We still don't know who won the closest presidential election in American history. But it's clear to most of us that changes should be made in the way we conduct our elections and - especially - in how we cover them.
Canada will hold a national election three weeks after ours. Its campaign will last just over a month. Ours seemed to go on forever, and the end is not yet in sight.
Our political systems are different, so it probably wouldn't be wise, even if it were possible, for us to duplicate the admirable brevity of Canadian electoral campaigns. But we could profit from their example.
Our interminable election campaigns hurt us in three significant ways:
First, the bilious partisanship that naturally emerges impedes the bipartisan cooperation and trust necessary for governing.
Second, the longer campaigns last, the more they cost. And the more they cost, the more influence is accorded special-interest groups that fund campaigns. Vastly greater sums were spent in this election cycle than in any preceding one, to no apparent increase in the edification of voters, and with ample evidence that the endless stream of political commercials was turning people off.
Third, the longer election campaigns last, the more bored with them we become. Boredom may be the single greatest reason why only half of us who were eligible bothered to vote in an election that's been a nail-biter for months.
The high points of this campaign - though this is like talking about the mountains in Kansas - were the debates. There is little about George W. Bush and Al Gore that we learned from their endless commercials that we did not learn from the debates ... or would have, had we actually watched them.
They would have been better if they had been real debates, not clumsily managed joint appearances. The purpose of debates should be to give candidates the opportunity to express their opinions, and to give us the opportunity to assess their intelligence and character.
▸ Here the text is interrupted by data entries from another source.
Computed values

| compound | space group | system | theory | remark | result | measured |
|---|---|---|---|---|---|---|
| Ga3AlAsSb3 | P3m1 | -2% biaxial strain in the (10-10) plane | GGA-PBEsol | - | density of states within about 0.2 eV of the Fermi level 0.035 states/eV per atom | - |
| FePtNi2 | Pmmm | -0.8% biaxial strain in the (001) plane | GGA-PBEsol | - | lattice constant a 2.579 Å; lattice constant b 3.489 Å; lattice constant c 5.261 Å; density 12.92 g/cm³; mean distance to the nearest neighbour 2.493 Å; shortest distance from Ni to its first shell of neighbours 2.451 Å | - |
| ordered Sc0.5Al0.5N | P-6m2 | - | GW (G0W0 from PBE) | - | calculated smallest direct gap 3.003 eV | - |
| ordered Ga0.5Al0.5Sb0.25P0.25As0.5 | Aem2 | - | r²SCAN | - | calculated smallest direct gap 1.161 eV | - |
| intermetallic Nb2W2Mo | Cm | (001)-plane biaxial strain: +3%, cell clamped out of plane | GGA-PBEsol | - | density of states within about 0.2 eV of the Fermi level 0.538 states/eV per atom; energy relative to the unstrained cell 47.59 meV/atom; mean in-plane stress, positive in tension 14.87 GPa | - |
| HfNb2CN2 | P3m1 | +3% biaxial strain in the (0001) plane | BLYP | - | calculated band gap 0.00 eV | - |
| ordered Mo0.5W0.5O3 | P4/mmm | - | GGA-PBE | - | volume 14.0 Å³ per atom | - |
| molybdenum diselenide | - | 2D form, +1% in-plane uniaxial strain perpendicular to the shortest lattice vector | Stillinger-Weber (force field) | without LO-TO splitting | highest zone-center phonon 404 cm⁻¹ | - |
| wurtzite indium arsenide | P63mc | - | LDA | doubtful: it includes the strain energy of another functional's geometry | energy relative to the P4/mmm structure -321.9 meV/atom | - |
| InGa2NAs2 | P3m1 | - | PET-OMAD-S (machine-learned potential) | - | shear modulus (Hill average) 21.46 GPa; Young's modulus (Hill average) 58.55 GPa; elastic constant C11 88.91 GPa; elastic constant C12 65.97 GPa; elastic constant C13 46.56 GPa; elastic constant C33 161.7 GPa | - |
| intermetallic Ni2FeMo | P4/mmm | - | GGA-PBE | - | magnetic moment 0.85 μB per atom | - |
| Mn3Fe3Ga2 | Amm2 | +3% biaxial strain in the (010) plane, other dimensions held | GGA-PBEsol | - | density of states within about 0.2 eV of the Fermi level 1.064 states/eV per atom; spin polarisation near the Fermi level 21.72 %; largest spin moment on one atom 1.966 μB; energy relative to the unstrained cell 25.92 meV/atom; mean in-plane stress, positive in tension 11.33 GPa | - |
| rhombohedral KAsF6 | R-3 | - | GGA-PBE | - | lattice constant a 7.623 Å; lattice constant c 7.394 Å; density 3.053 g/cm³; mean distance to the nearest neighbour 1.928 Å | a = 7.39 Å (single crystal, single-crystal XRD) |
| CaSnS3 | R3m | - | PET-OMat-S (machine-learned potential) | - | lowest optical phonon at the zone centre (negative if imaginary) 55.21 cm⁻¹ | - |
| lanthanum iron aluminum oxide (LaFeAl2O6) | I-42m | - | WC | not the ground state | hole mass (harmonic mean over directions) 0.911 m_e; largest spin moment on one atom 4.017 μB | - |
| spinel magnesium gallate | - | ε_biax = +2% in the (001) plane | GFN1-xTB (tight binding) | - | volume 11.1 Å³ per atom | - |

Somehow, they've become exercises in massaging the egos of journalists.
The low point of the campaign was the news coverage of it. Reporting on issues of public policy and on the performance of the candidates in office was subordinated to horse-race journalism. We were inundated daily with stories, based on opinion polls, that this candidate was surging; that one was faltering. The volatility we saw was less a product of changes in voter sentiment than a reflection of the differing assumptions and sample sizes used by pollsters.
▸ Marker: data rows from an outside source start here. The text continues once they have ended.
Calculated properties

1. Sc$_2$CuGa$_8$ intermetallic in P4/mmm, #123, (001) surface plane: r²SCAN surface energy per unit area 1.06 J m-2
2. LuNiZnGe$_2$ (lutetium nickel zinc germanide) in I$\bar{4}$m2, #119, (116) surface plane, non-spin-polarized: PBEsol surface energy per unit area 1.19 J m-2
3. C1 Se2 (010) surface in Cmce, #64: r2SCAN+rVV10 surface energy per unit area 0.14 J m-2
4. BaW$_6$Te$_6$ (barium tungsten telluride) in P$\bar{6}$, #174, (51$\bar{6}$0) surface plane: r2SCAN+rVV10 surface energy per unit area 0.38 J m-2
5. ScTiRuRh in F-43m, (110) surface: r²SCAN surface energy per unit area 2.17 J m-2
6. Li$_2$IrAs (lithium iridium arsenide) in F$\bar{4}$3m, #216, (210) surface plane: r²SCAN surface energy per unit area 0.66 J m-2
7. Bi4 Hf3 Ir3 Lu1 Ni1 (11$\bar{2}$3) surface in R3m, #160, non-spin-polarized: r2SCAN+rVV10 surface energy per unit area 1.79 J m-2
8. Ba$_9$La$_2$Ti$_{12}$O$_{36}$ (barium lanthanum titanium oxide) in Cm, #8, (100) surface plane: r²SCAN (remark: may be polar) surface energy per unit area 1.09 J m-2
9. SrAl$_3$ intermetallic in Cmcm, #63, (100) surface plane: r²SCAN surface energy per unit area 0.85 J m-2
10. Ni$_2$V$_8$O$_{15}$ (nickel vanadium oxide) in C2/c, #15, (113) surface plane: r²SCAN surface energy per unit area 1.34 J m-2
11. BiP in C2/m, (001) surface: PBEsol surface energy per unit area 0.09 J m-2
12. ZnIn$_{22}$SnO$_{32}$ (zinc indium tin oxide) in R3m, #160, (02$\bar{2}$1) surface plane: r2SCAN+rVV10 surface energy per unit area 0.68 J m-2
13. MoCrC2 in P-6m2, (20-21) surface, no spin: r²SCAN surface energy per unit area 3.26 J m-2
14. CaBe$_2$Zn$_9$ intermetallic in I4$_1$/amd, #141, (310) surface plane: r²SCAN surface energy per unit area 1.25 J m-2
15. CsInSb4 in C2, (101) surface: r2SCAN+rVV10 (remark: perhaps lowered by a distortion) surface energy per unit area 0.40 J m-2
16. Ta$_8$MoGa$_2$Sn intermetallic in P4$_2$/mmc, #131, (213) surface plane: r²SCAN surface energy per unit area 2.13 J m-2
17. NbNOF6 in R3, (10-10) surface: r2SCAN+rVV10 (remark: perhaps lowered by a distortion) surface energy per unit area 0.14 J m-2
18. YNiAl2 in Cmcm, (010) surface, no spin: r²SCAN surface energy per unit area 1.44 J m-2
19. TiNiZn$_2$ intermetallic in Fm$\bar{3}$m, #225, (110) surface plane, non-spin-polarized: r²SCAN surface energy per unit area 1.76 J m-2
20. Cr$_2$TiO$_5$ (chromium titanium oxide) in C2/c, #15, (11$\bar{2}$) surface plane: r2SCAN+U surface energy per unit area 1.50 J m-2
21. As1 O5 Ru1 Th3 (103) surface in P4/nmm, #129: r²SCAN surface energy per unit area 1.11 J m-2
22. ordered Ta$_{0.5}$Nb$_{0.5}$N (10$\bar{1}$1) surface in P6$_3$/mmc, #194: r²SCAN surface energy per unit area 2.85 J m-2
23. ReAlSi (rhenium aluminum silicide) in P4/nmm, #129, (001) surface plane: r²SCAN surface energy per unit area 2.24 J m-2
24. Cd1 In2 Si1 Te4 (321) surface in I$\bar{4}$2m, #121: r²SCAN surface energy per unit area 0.21 J m-2
25. AgMg$_2$InSe$_4$ (silver magnesium indium selenide) in Cm, #8, (31$\bar{3}$) surface plane: r2SCAN+rVV10 surface energy per unit area 0.54 J m-2
26. Bi2 Ge1 Te4 (0001) surface in R$\bar{3}$m, #166: r2SCAN+rVV10 surface energy per unit area 0.15 J m-2
27. BiAlSe$_2$ (bismuth aluminum selenide) in R$\bar{3}$m, #166, (01$\bar{1}$5) surface plane: r2SCAN+rVV10 surface energy per unit area 0.41 J m-2
28. SrOs$_3$RhB$_4$ (strontium osmium rhodium boride) in Pc, #7, (101) surface plane: r²SCAN surface energy per unit area 1.94 J m-2
29. LuCu$_2$Zn$_2$P$_3$ (lutetium copper zinc phosphide) in R$\bar{3}$m, #166, (10$\bar{1}$4) surface plane: r²SCAN surface energy per unit area 0.55 J m-2
30. 2H-WTe$_2$ (0001) surface in P6$_3$/mmc, #194: r2SCAN+rVV10 surface energy per unit area 0.16 J m-2
31. B3 Ni12 P1 (001) surface in Pm, #6, non-spin-polarized: PBEsol surface energy per unit area 2.49 J m-2
32. TiSn$_2$O$_4$ (titanium tin oxide) in P4$_2$/mbc, #135, (100) surface plane: r²SCAN surface energy per unit area 0.29 J m-2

The television news divisions capped a poor performance by blowing the coverage election night. The networks told us that Mr. Gore had taken Florida; then took it back; then awarded Florida to Mr. Bush; then took it back again. Suppose there were a rule that said no broadcast network could make projections until after 9 p.m. EST, or after the polls closed in a particular state, whichever is later.
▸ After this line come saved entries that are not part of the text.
Computed values

Q: What does r²SCAN+rVV10 give for Rb2S [#62]?
A: The density is 3.30 g/cm³, the energy above competing phases is -424 meV/atom and the cohesive energy is 2.81 eV/atom.
Experiment gives Rb2S (antifluorite, Fm-3m) a cohesive energy of 189 kcal/mol. Experiment gives Rb2S (cubic, Fm-3m) a density of 2.91 g/cm³ (298 K).

Task: estimate the DFT-HSE06 result for BaZnF4 [#36].
Answer: computed least direct gap 7.16 eV and computed band gap with spin-orbit coupling 7.16 eV

Task: estimate the DFT-HSE06 result for Bi8Se3 [#166].
Answer: computed band gap 0.00 eV

Q: What does DFT-r2SCAN give for the (10-1) surface of ScNb3O9 [P21/m]?
A: The surface energy is 0.53 J/m2.

Task: estimate the DFT-HSE06 result for BaZn2O3 [#71].
Answer: volume 13.3 Å³/atom

Task: estimate the DFT-r2SCAN result for the (010) face of Tm2CdIn5 [#55].
Answer: work function 3.85 eV

Q: What does rev-vdW-DF2 give for 1T-ZrTe2?
A: The volume is 29.8 Å³/atom.

Task: estimate the DFT-r2SCAN result for Sc3InO [#221].
Answer: redness a* less yellowness b* -6.8

Task: estimate the r²SCAN+rVV10, from the Fermi surface result for Ge2AsTe4 [C2/m].
Answer: mean plasma frequency 3.33 eV

Task: estimate the r²SCAN+U result for SrLaMnTaO6 [#7].
Answer: density 6.99 g/cm³ and energy above competing phases -23 meV/atom

Q: What does DFT-r2SCAN give for face-centered cubic Co?
A: The bulk modulus is 212 GPa.
As measured, it has a bulk modulus of 182 GPa (300 K).

Q: What does r²SCAN+rVV10 give for Tl3AsSe3 [#160]?
A: The density is 7.63 g/cm³, the energy above competing phases is -24 meV/atom and the cohesive energy is 2.97 eV/atom.
As measured, it has a density of 7.83 g/cm³.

Suppose further we moved election day to the third Saturday in October. That would allow for a campaign of at least seven weeks from Labor Day, 10 to 12 weeks from the national conventions. That's plenty of time for a thorough airing of issues, but not so long as to make us all nauseous. And if we held elections on a day on which few Americans have to work, maybe more of us would vote.
Suppose finally that we built the campaign around four real debates, each devoted to a specific topic (e.g., education, foreign policy, Social Security). Have both the presidential and vice presidential candidates participate. Use the classic debate format. Have a moderator only to keep time, and pick a moderator with enough spine to enforce the rules.
Conclude the campaign with a joint appearance by the presidential candidates, in which they would respond to questions phoned in by voters. Use the format C-SPAN uses - one line for Democrats, another for Republicans, a third for independents - and rotate questions among them. Hold this four or five days before the election. That's time enough for the other side to respond if you have a candidate, like Mr. Gore, who tends to make stuff up, but close enough to the election so more of us will vote on the basis of the impression the candidates made, not on the basis of impressions their admen made for them.